● YOUR TASK
Copy every line that contains the string "measured" from the entries below.

● DATA SUPPLIED
According to DFT (PBE), rhombohedral lanthanum orthoferrite (LaFeO3) (R3m) has an a of 5.570 Å, a c-axis lattice parameter of 6.930 Å, a ρ of 6.495 g/cm^3 and a mean nearest-neighbor separation of 2.035 Å. When LaFeO3 (orthorhombic perovskite, Pbnm setting, Pnma) is measured, the density is 6.656 g/cm³ (X-ray density).
According to DFT (PBEsol), InGaNAs (P3m1) (+2.4% uniaxial strain along [0001]) has an a of 3.731 Å, a c-axis lattice parameter of 6.336 Å, a ρ of 5.944 g/cm^3, a mean nearest-neighbor separation of 2.140 Å, a min. N–1NN distance of 1.958 Å and a longest N–X distance (X = first-shell neighbor) of 1.958 Å.
According to DFT (PBE), rhombohedral AgNaClI (R3m) (at 2 GPa) has an a of 4.252 Å, a ρ of 4.741 g/cm^3, a mean nearest-neighbor separation of 2.840 Å and a mean bond length between the Ag site and its 6 nearest neighbours of 2.933 Å.
According to DFT (PBE), monoclinic Zn5CdO6 (Cm) has an a of 12.29 Å, a b-axis length of 3.333 Å, a c-axis lattice parameter of 7.943 Å, a ρ of 5.649 g/cm^3, a mean nearest-neighbor separation of 2.015 Å and a lattice angle β of the conventional cell of 104.7 degrees.
According to DFT (PBE), orthorhombic NbVO4 (Pmmm) (spins ferromagnetic) has an a of 2.976 Å, a b-axis length of 6.690 Å, a c-axis lattice parameter of 6.731 Å, a ρ of 5.151 g/cm^3 and a mean nearest-neighbor separation of 1.993 Å.
At the DFT (PBEsol) level, alpha-cristobalite silicon dioxide (P41212) (+1% uniaxial strain along [110]) shows an a of 5.071 Å, a c-axis lattice parameter of 7.048 Å, a ρ of 2.202 g/cm^3, a mean nearest-neighbor separation of 1.620 Å, a min. Si–1NN distance of 1.620 Å and a longest Si–X distance (X = first-shell neighbor) of 1.620 Å. As measured, unstrained SiO2 (cristobalite, tetragonal, P41212) has a density of 2.3 g/cm³. As measured, unstrained SiO2 (α-cristobalite, P41212) has a = 4.96, c = 6.94 Å.
At the DFT (PBE) level, orthorhombic AlCuLi2N2 (Pmn21) shows an a of 3.202 Å, a b-axis length of 7.544 Å, a c-axis lattice parameter of 4.762 Å, a ρ of 3.823 g/cm^3 and a mean nearest-neighbor separation of 1.949 Å.
At the DFT (PBE) level, PtAgCu2 (R-3m) shows an a of 2.768 Å, a c-axis lattice parameter of 52.39 Å, a ρ of 12.32 g/cm^3, a mean nearest-neighbor separation of 2.695 Å, a min. Pt–1NN distance of 2.666 Å and a longest Pt–X distance (X = first-shell neighbor) of 2.768 Å.
At the DFT (PBE) level, L11 CuPt shows an a of 2.736 Å, a c-axis lattice parameter of 13.00 Å, a ρ of 15.29 g/cm^3, a mean nearest-neighbor separation of 2.681 Å, a min. Pt–1NN distance of 2.681 Å and a longest Pt–X distance (X = first-shell neighbor) of 2.736 Å. As measured, CuPt (R-3m) has a = 2.7, c = 12.9 Å (L1_1 (rhombohedral, ordered)). As measured, CuPt (hongshiite, R-3m) has a density of 15.75 g/cm³.
At the PBE+D3(BJ) level, orthorhombic aluminium oxychloride (AlOCl) (Pmmn) (-2% uniaxial strain along [100]) shows an a of 3.086 Å, a b-axis length of 3.658 Å, a c-axis lattice parameter of 7.850 Å, a ρ of 2.939 g/cm^3, a mean nearest-neighbor separation of 2.015 Å and a min. O–1NN distance of 1.879 Å. When AlOCl (Pmmn) is measured, a = 3.61, b = 3.62, c = 7.67 Å (diffraction, on the paper's own axes). When unstrained AlOCl (Pmmn) is measured, the density is 2.6 g/cm³ (powder, X-ray density, X-ray diffraction).
According to DFT (PBE), Ti7Nb2 (P-6m2) (+0.8% uniaxial strain along [0001]) has an a of 4.627 Å, a c-axis lattice parameter of 8.468 Å, a ρ of 5.509 g/cm^3, a mean nearest-neighbor separation of 2.717 Å, a min. Ti–1NN distance of 2.671 Å and a longest Ti–X distance (X = first-shell neighbor) of 3.029 Å.
According to DFT (PBEsol), orthorhombic PtHfSi (Pnma) (-1.5% uniaxial strain along [001]) has an a of 6.566 Å, a b-axis length of 3.891 Å, a c-axis lattice parameter of 7.399 Å, a ρ of 14.11 g/cm^3, a mean nearest-neighbor separation of 2.534 Å and a min. Si–1NN distance of 2.445 Å. In experiments on PtHfSi (Pnma), a = 6.544, b = 3.88, c = 7.5 Å (X-ray diffraction, on the paper's own axes).
At the DFT (PBE) level, hexagonal Mn6Nb7B2C6 (P6/m) shows an a of 9.562 Å and a c-axis lattice parameter of 3.051 Å.
At the DFT (PBEsol) level, trigonal Sn3Cu2AuNi6 (P-3m1) (+1% biaxial strain in the (0001) plane) shows an a of 4.253 Å, a c-axis lattice parameter of 10.33 Å, a ρ of 10.60 g/cm^3, a mean nearest-neighbor separation of 2.532 Å, a min. Sn–1NN distance of 2.515 Å and a longest Sn–X distance (X = first-shell neighbor) of 3.031 Å.
According to DFT (PBEsol), hexagonal Li8GeO6 (P63cm) (-0.5% uniaxial strain along [1-100]) has an a of 5.462 Å, a c-axis lattice parameter of 10.72 Å, a ρ of 2.680 g/cm^3, a mean nearest-neighbor separation of 1.880 Å, a min. Ge–1NN distance of 1.759 Å and a longest Ge–X distance (X = first-shell neighbor) of 1.804 Å. Measurements on unstrained Li8GeO6 (P63cm) find a = 5.501, c = 10.722 Å (diffraction).
At the DFT (PBEsol) level, Hf2SnGeO8 (Immm) (at 7.5 GPa) shows an a of 6.204 Å, a b-axis length of 6.582 Å, a c-axis lattice parameter of 6.628 Å, a ρ of 8.298 g/cm^3, a mean nearest-neighbor separation of 1.951 Å and a min. Sn–1NN distance of 1.987 Å.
We ran PET-OMat-S (machine-learned potential) on the (001) surface of PtPd2 [I4/mmm] (11.9 Å film) and found that its surface energy is 1.58 J/m².
When NbIrSi(100) surface [Pnma] (12.8 Å thick layer) is calculated with PW91 (remark: doubtful: it includes the strain energy of another functional's geometry), the surface energy is 3.11 J/m².
When MgGeN<sub>2</sub>(11-20) surface [R3m] (6.4 Å thick layer) is calculated with PET-OMat-S (machine-learned potential), the surface energy is 1.16 J/m².
When 2H-LiNbS<sub>2</sub>(10-10) surface [P6<sub>3</sub>/mmc] (5.8 Å thick layer) is calculated with PBEsol, the surface energy is 1.52 J/m².
When the (110) surface of In [Im-3m] (10.5 Å film) is calculated with PBE (remark: doubtful: it includes the strain energy of another functional's geometry), the surface energy is 0.31 J/m². Experimentally, In (phase not stated) has a mean surface energy of 0.674 J/m² (high temperature, printed temperature unit doubtful).
When TaNbO<sub>5</sub>(010) surface [P2<sub>1</sub>/m] (7.7 Å thick layer) is calculated with PBE, the surface energy is 0.59 J/m².
When GeS<sub>2</sub>(0001) surface [P3<sub>2</sub>21] (9.2 Å thick layer) is calculated with PBE, the surface energy is 0.41 J/m².
When PtPdSi<sub>2</sub>(100) surface [Pmn2<sub>1</sub>] (3.5 Å thick layer) is calculated with PBEsol, the surface energy is 1.43 J/m².
We ran PBEsol on YTaSi<sub>2</sub>(010) surface [Pmc2<sub>1</sub>] (5.3 Å thick layer) and found that its surface energy is 1.76 J/m².
We ran PBEsol+D3(BJ) on the (0001) surface of rhombohedral LaOF [R-3m] (6.7 Å film) and found that its surface energy is 1.29 J/m².
We ran PBE on SnSeTe(11-20) surface [P3m1] (10.3 Å thick layer) (remark: doubtful: it includes the strain energy of another functional's geometry) and found that its surface energy is 0.21 J/m².
When the (11-20) surface of beta-MoB2 [R-3m] (7.5 Å film) is calculated with MACE-MPA-0 (machine-learned potential), the surface energy is 3.10 J/m².
When orthorhombic FeB<sub>4</sub>(010) surface (7.9 Å thick layer) is calculated with LDA (remark: doubtful: it includes the strain energy of another functional's geometry), the surface energy is 4.35 J/m².
When BaAl<sub>2</sub>P<sub>2</sub>(11-20) surface [P6<sub>3</sub>/mmc] (6.0 Å thick layer) is calculated with MACE-MPA-0 (machine-learned potential), the surface energy is 0.59 J/m².
When the (110) facet of carobbiite (KF) (3.8 Å thick layer) is calculated with SevenNet-0 (machine-learned potential), the surface energy is 0.37 J/m².
We ran PET-OMAD-S (machine-learned potential) on the (001) surface of LiZn [Fd-3m] (5.9 Å film) and found that its surface energy is 0.93 J/m².
We ran PET-OMAD-S (machine-learned potential) on the (100) surface of Au3In [Pmmn] (9.4 Å film) and found that its surface energy is 0.81 J/m².
When SrCu<sub>2</sub>O<sub>3</sub>(100) surface [Pmmn] (6.0 Å thick layer) is calculated with r2SCAN+D4 (remark: doubtful), the surface energy is 1.16 J/m².
When Ta<sub>2</sub>NbGe<sub>4</sub>Si<sub>2</sub>(001) surface [C222] (13.4 Å thick layer) is calculated with r²SCAN, the surface energy is 1.94 J/m².
When ordered TaAs<sub>0.5</sub>P<sub>0.5</sub>(010) surface [Imm2] (5.0 Å thick layer) is calculated with r²SCAN (remark: doubtful: it includes the strain energy of another functional's geometry), the surface energy is 2.81 J/m².
We ran PBEsol on the (11-20) surface of AgIn [P-6m2] (7.9 Å film) and found that its surface energy is 0.56 J/m².
We ran PBEsol on W<sub>4</sub>Ag(110) surface [I4/mmm] (4.6 Å thick layer) and found that its surface energy is 2.44 J/m².
When ordered Ge<sub>0.5</sub>SiSn<sub>0.5</sub>C(100) surface [Imm2] (6.2 Å thick layer) is calculated with PBEsol, the surface energy is 1.68 J/m².
We ran MACE-MPA-0+D3(BJ) (machine-learned potential) on In<sub>3</sub>PAsSb(100) surface [Imm2] (8.7 Å thick layer) and found that its surface energy is 0.62 J/m².
We ran PET-OMAD-S (machine-learned potential) on Ta<sub>2</sub>NbGe<sub>6</sub>(001) surface [C222] (6.8 Å thick layer) and found that its surface energy is 1.81 J/m².
We ran RPBE on the (111) surface of NiSi2 [Fm-3m] (12.4 Å film) (remark: doubtful: it includes the strain energy of another functional's geometry) and found that its surface energy is 0.94 J/m².
We ran r2SCAN+SOC on the (11-20) surface of La2Al2I [P63/mmc] (8.7 Å film) (remark: doubtful: it includes the strain energy of another functional's geometry) and found that its surface energy is 0.93 J/m².
When ordered Mg<sub>0.25</sub>Zn<sub>0.75</sub>O(010) surface [Cm] (8.1 Å thick layer) is calculated with PBE+D3 (remark: doubtful: it includes the strain energy of another functional's geometry), the surface energy is 1.38 J/m².
When NiAgIn(11-20) surface [P3m1] (4.4 Å thick layer) is calculated with MACE-MPA-0 (machine-learned potential), the surface energy is 0.76 J/m².
When ordered Mg<sub>0.5</sub>Zn<sub>0.5</sub>O(010) surface [Cmmm] (11.6 Å thick layer) is calculated with PBE (remark: doubtful: it includes the strain energy of another functional's geometry), the surface energy is 3.10 J/m².
When Sn<sub>3</sub>Se<sub>2</sub>Te(11-20) surface [P-3m1] (8.7 Å thick layer) is calculated with PBE, the surface energy is 0.19 J/m².
We ran r²SCAN on zincblende GaP(110) surface (3.9 Å thick layer) (remark: doubtful: it includes the strain energy of another functional's geometry) and found that its surface energy is 0.70 J/m². Experimentally, the (110) surface of GaP (F-43m) has a surface energy of 1.9 J/m² (zinc-blende, (110) face).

● OUTPUT FOR THIS TASK
According to DFT (PBE), rhombohedral lanthanum orthoferrite (LaFeO3) (R3m) has an a of 5.570 Å, a c-axis lattice parameter of 6.930 Å, a ρ of 6.495 g/cm^3 and a mean nearest-neighbor separation of 2.035 Å. When LaFeO3 (orthorhombic perovskite, Pbnm setting, Pnma) is measured, the density is 6.656 g/cm³ (X-ray density).
At the DFT (PBEsol) level, alpha-cristobalite silicon dioxide (P41212) (+1% uniaxial strain along [110]) shows an a of 5.071 Å, a c-axis lattice parameter of 7.048 Å, a ρ of 2.202 g/cm^3, a mean nearest-neighbor separation of 1.620 Å, a min. Si–1NN distance of 1.620 Å and a longest Si–X distance (X = first-shell neighbor) of 1.620 Å. As measured, unstrained SiO2 (cristobalite, tetragonal, P41212) has a density of 2.3 g/cm³. As measured, unstrained SiO2 (α-cristobalite, P41212) has a = 4.96, c = 6.94 Å.
At the DFT (PBE) level, L11 CuPt shows an a of 2.736 Å, a c-axis lattice parameter of 13.00 Å, a ρ of 15.29 g/cm^3, a mean nearest-neighbor separation of 2.681 Å, a min. Pt–1NN distance of 2.681 Å and a longest Pt–X distance (X = first-shell neighbor) of 2.736 Å. As measured, CuPt (R-3m) has a = 2.7, c = 12.9 Å (L1_1 (rhombohedral, ordered)). As measured, CuPt (hongshiite, R-3m) has a density of 15.75 g/cm³.
At the PBE+D3(BJ) level, orthorhombic aluminium oxychloride (AlOCl) (Pmmn) (-2% uniaxial strain along [100]) shows an a of 3.086 Å, a b-axis length of 3.658 Å, a c-axis lattice parameter of 7.850 Å, a ρ of 2.939 g/cm^3, a mean nearest-neighbor separation of 2.015 Å and a min. O–1NN distance of 1.879 Å. When AlOCl (Pmmn) is measured, a = 3.61, b = 3.62, c = 7.67 Å (diffraction, on the paper's own axes). When unstrained AlOCl (Pmmn) is measured, the density is 2.6 g/cm³ (powder, X-ray density, X-ray diffraction).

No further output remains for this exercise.